Problem: Restate each of the lines given below, word for word.

Data for analysis:
Simulation summary

When Zn6Se2TeS3 [P1] is calculated with DD-r2SCANH, the computed band gap Eg is 2.86 eV.

We ran DFT-PBEsol on BaSrMgSb2 [Cmc21] and found that its ΔHf is -0.98 eV/atom.

When NiCuAl2 [Fm-3m] is calculated with EAM (force field), the single-crystal elastic constant C11 is 57.94 GPa, the single-crystal elastic constant C12 is 66.11 GPa and the single-crystal elastic constant C44 is 55.95 GPa.

When InSiTe2S [C2] (at 0.5 GPa) is calculated with HSE06+D3(BJ) (remark: without LO-TO splitting), the ω_max(Γ) is 552 cm-1.

When ScSeF [C2/m] is calculated with SG4, the effective mass of electrons is 0.86 m₀.

When Ag2CuAl3 [Cmmm] (on the lattice of Ru2CuAl3) is calculated with DFT-HSE06, the electronic DOS in a window of about ±0.2 eV centered on the Fermi energy is 0.221 states/eV per atom.

When Ra2LaBiO6 [C2/m] is calculated with DFT-r2SCAN (remark: without LO-TO splitting), the ω_max(Γ) is 650 cm-1.

When SnVS3Se [P3m1] (on the lattice of SnTaS3Se) is calculated with LAK, the electronic DOS in a window of about ±0.2 eV centered on the Fermi energy is 0.481 states/eV per atom, the spin polarisation near the Fermi level is 82.22 % and the maximum atom-resolved spin moment is 1.343 Bohr magnetons.

We ran DFT-r2SCAN on Cu3Al2NiO6 [C2/m] and found that its density ρ is 5.471 g/cm³, its average nearest-neighbour interatomic distance is 1.850 Å, its a-axis length is 4.984 Å, its b-axis lattice constant is 8.648 Å, its unit cell dimension c is 5.869 Å and its angle between the a and c axes of the conventional cell is 106.6 deg.

When VH [Cccm] (on the lattice of TaH) is calculated with DFT-r2SCAN, the average nearest-neighbour interatomic distance is 1.918 Å and the mean V-site bond distance (CN = 4) is 1.918 Å.

When CoNi3Cu2Sn2 [Fmmm] (at 6 GPa) is calculated with r2SCAN+SOC, the cell volume per atom is 12.5 Å^3/atom.

When In2GeS [R-3m] is calculated with DFT (LDA) (remark: without LO-TO splitting), the ω_max(Γ) is 166 cm-1.

We ran PET-OMat-S (machine-learned potential) on ordered SrZn0.5Cd1.5GaSi [C2] and found that its isotropic shear modulus μ (Hill approximation) is 31.55 GPa, its Hill-averaged Young's modulus is 78.00 GPa, its Voigt-Reuss-Hill Poisson ratio ν_VRH is 0.236, its longitudinal sound velocity vl (polycrystalline) is 4.011 km/s, its aggregate shear-wave velocity VS is 2.358 km/s and its Debye temperature from elastic constants is 275.1 K.

We ran DFT-r2SCAN on NaLi3TiS4 [P-43m] and found that its cell volume per atom is 22.9 Å^3/atom.

When ordered BeZnTe0.5Se1.5 [Pm] (+2% biaxial strain in the (100) plane, other dimensions held) is calculated with DFT-PBEsol, the E_strain is 7.951 meV/atom and the average in-plane stress (tensile positive) is 2.936 GPa.

When Ca3SeC3 [Cmmm] (+1.5% uniaxial strain along [010]) is calculated with PBEsol+D4 (remark: without LO-TO splitting), the ω_max(Γ) is 1661 cm-1.

When Ba2Ga2TaNbO10 [P-1] (+2.4% biaxial strain in the (001) plane) is calculated with vdW-DF3-opt2, the computed direct gap Eg,dir is 3.176 eV.

We ran DFT-r2SCAN on Ag2HgBr2I2 [P1] and found that its wavenumber of the lowest-lying optical phonon at the Brillouin zone centre (negative if imaginary) is 20.98 cm-1.

When ZnFeP2O7 [P1] is calculated with PBEsol+SOC, the maximum atom-resolved spin moment is 3.582 Bohr magnetons and the largest magnitude of the atomic orbital moment μL is 0.122 Bohr magnetons.

When Ca2AsN3 [Cmc21] is calculated with DFT-PBEsol, the aggregate shear-wave velocity VS is 3.607 km/s and the Debye temperature from elastic constants is 488.1 K.

When Ba4Pd2CuAuP4 [Imm2] is calculated with PET-OMat-S (machine-learned potential), the aggregate shear-wave velocity VS is 2.088 km/s and the Debye temperature from elastic constants is 237.6 K.

We ran DFT-r2SCAN on Al5P2AsBi2 [C2] (remark: doubtful) and found that its effective mass of electrons is 0.31 m₀.

Experiment gives unstrained TaSe2 (P63/mmc) a volume of 21.58 Å³/atom (diffraction). We ran optB88-vdW on TaSe2 [R-3m] (+2% biaxial strain in the (0001) plane) and found that its cell volume per atom is 23.9 Å^3/atom.

When Cu2C [Fm-3m] is calculated with DFT-HSE06, the computed band gap Eg is 0.00 eV.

Response box:
Simulation summary

When Zn6Se2TeS3 [P1] is calculated with DD-r2SCANH, the computed band gap Eg is 2.86 eV.

We ran DFT-PBEsol on BaSrMgSb2 [Cmc21] and found that its ΔHf is -0.98 eV/atom.

When NiCuAl2 [Fm-3m] is calculated with EAM (force field), the single-crystal elastic constant C11 is 57.94 GPa, the single-crystal elastic constant C12 is 66.11 GPa and the single-crystal elastic constant C44 is 55.95 GPa.

When InSiTe2S [C2] (at 0.5 GPa) is calculated with HSE06+D3(BJ) (remark: without LO-TO splitting), the ω_max(Γ) is 552 cm-1.

When ScSeF [C2/m] is calculated with SG4, the effective mass of electrons is 0.86 m₀.

When Ag2CuAl3 [Cmmm] (on the lattice of Ru2CuAl3) is calculated with DFT-HSE06, the electronic DOS in a window of about ±0.2 eV centered on the Fermi energy is 0.221 states/eV per atom.

When Ra2LaBiO6 [C2/m] is calculated with DFT-r2SCAN (remark: without LO-TO splitting), the ω_max(Γ) is 650 cm-1.

When SnVS3Se [P3m1] (on the lattice of SnTaS3Se) is calculated with LAK, the electronic DOS in a window of about ±0.2 eV centered on the Fermi energy is 0.481 states/eV per atom, the spin polarisation near the Fermi level is 82.22 % and the maximum atom-resolved spin moment is 1.343 Bohr magnetons.

We ran DFT-r2SCAN on Cu3Al2NiO6 [C2/m] and found that its density ρ is 5.471 g/cm³, its average nearest-neighbour interatomic distance is 1.850 Å, its a-axis length is 4.984 Å, its b-axis lattice constant is 8.648 Å, its unit cell dimension c is 5.869 Å and its angle between the a and c axes of the conventional cell is 106.6 deg.

When VH [Cccm] (on the lattice of TaH) is calculated with DFT-r2SCAN, the average nearest-neighbour interatomic distance is 1.918 Å and the mean V-site bond distance (CN = 4) is 1.918 Å.

When CoNi3Cu2Sn2 [Fmmm] (at 6 GPa) is calculated with r2SCAN+SOC, the cell volume per atom is 12.5 Å^3/atom.

When In2GeS [R-3m] is calculated with DFT (LDA) (remark: without LO-TO splitting), the ω_max(Γ) is 166 cm-1.

We ran PET-OMat-S (machine-learned potential) on ordered SrZn0.5Cd1.5GaSi [C2] and found that its isotropic shear modulus μ (Hill approximation) is 31.55 GPa, its Hill-averaged Young's modulus is 78.00 GPa, its Voigt-Reuss-Hill Poisson ratio ν_VRH is 0.236, its longitudinal sound velocity vl (polycrystalline) is 4.011 km/s, its aggregate shear-wave velocity VS is 2.358 km/s and its Debye temperature from elastic constants is 275.1 K.

We ran DFT-r2SCAN on NaLi3TiS4 [P-43m] and found that its cell volume per atom is 22.9 Å^3/atom.

When ordered BeZnTe0.5Se1.5 [Pm] (+2% biaxial strain in the (100) plane, other dimensions held) is calculated with DFT-PBEsol, the E_strain is 7.951 meV/atom and the average in-plane stress (tensile positive) is 2.936 GPa.

When Ca3SeC3 [Cmmm] (+1.5% uniaxial strain along [010]) is calculated with PBEsol+D4 (remark: without LO-TO splitting), the ω_max(Γ) is 1661 cm-1.

When Ba2Ga2TaNbO10 [P-1] (+2.4% biaxial strain in the (001) plane) is calculated with vdW-DF3-opt2, the computed direct gap Eg,dir is 3.176 eV.

We ran DFT-r2SCAN on Ag2HgBr2I2 [P1] and found that its wavenumber of the lowest-lying optical phonon at the Brillouin zone centre (negative if imaginary) is 20.98 cm-1.

When ZnFeP2O7 [P1] is calculated with PBEsol+SOC, the maximum atom-resolved spin moment is 3.582 Bohr magnetons and the largest magnitude of the atomic orbital moment μL is 0.122 Bohr magnetons.

When Ca2AsN3 [Cmc21] is calculated with DFT-PBEsol, the aggregate shear-wave velocity VS is 3.607 km/s and the Debye temperature from elastic constants is 488.1 K.

When Ba4Pd2CuAuP4 [Imm2] is calculated with PET-OMat-S (machine-learned potential), the aggregate shear-wave velocity VS is 2.088 km/s and the Debye temperature from elastic constants is 237.6 K.

We ran DFT-r2SCAN on Al5P2AsBi2 [C2] (remark: doubtful) and found that its effective mass of electrons is 0.31 m₀.

Experiment gives unstrained TaSe2 (P63/mmc) a volume of 21.58 Å³/atom (diffraction). We ran optB88-vdW on TaSe2 [R-3m] (+2% biaxial strain in the (0001) plane) and found that its cell volume per atom is 23.9 Å^3/atom.

When Cu2C [Fm-3m] is calculated with DFT-HSE06, the computed band gap Eg is 0.00 eV.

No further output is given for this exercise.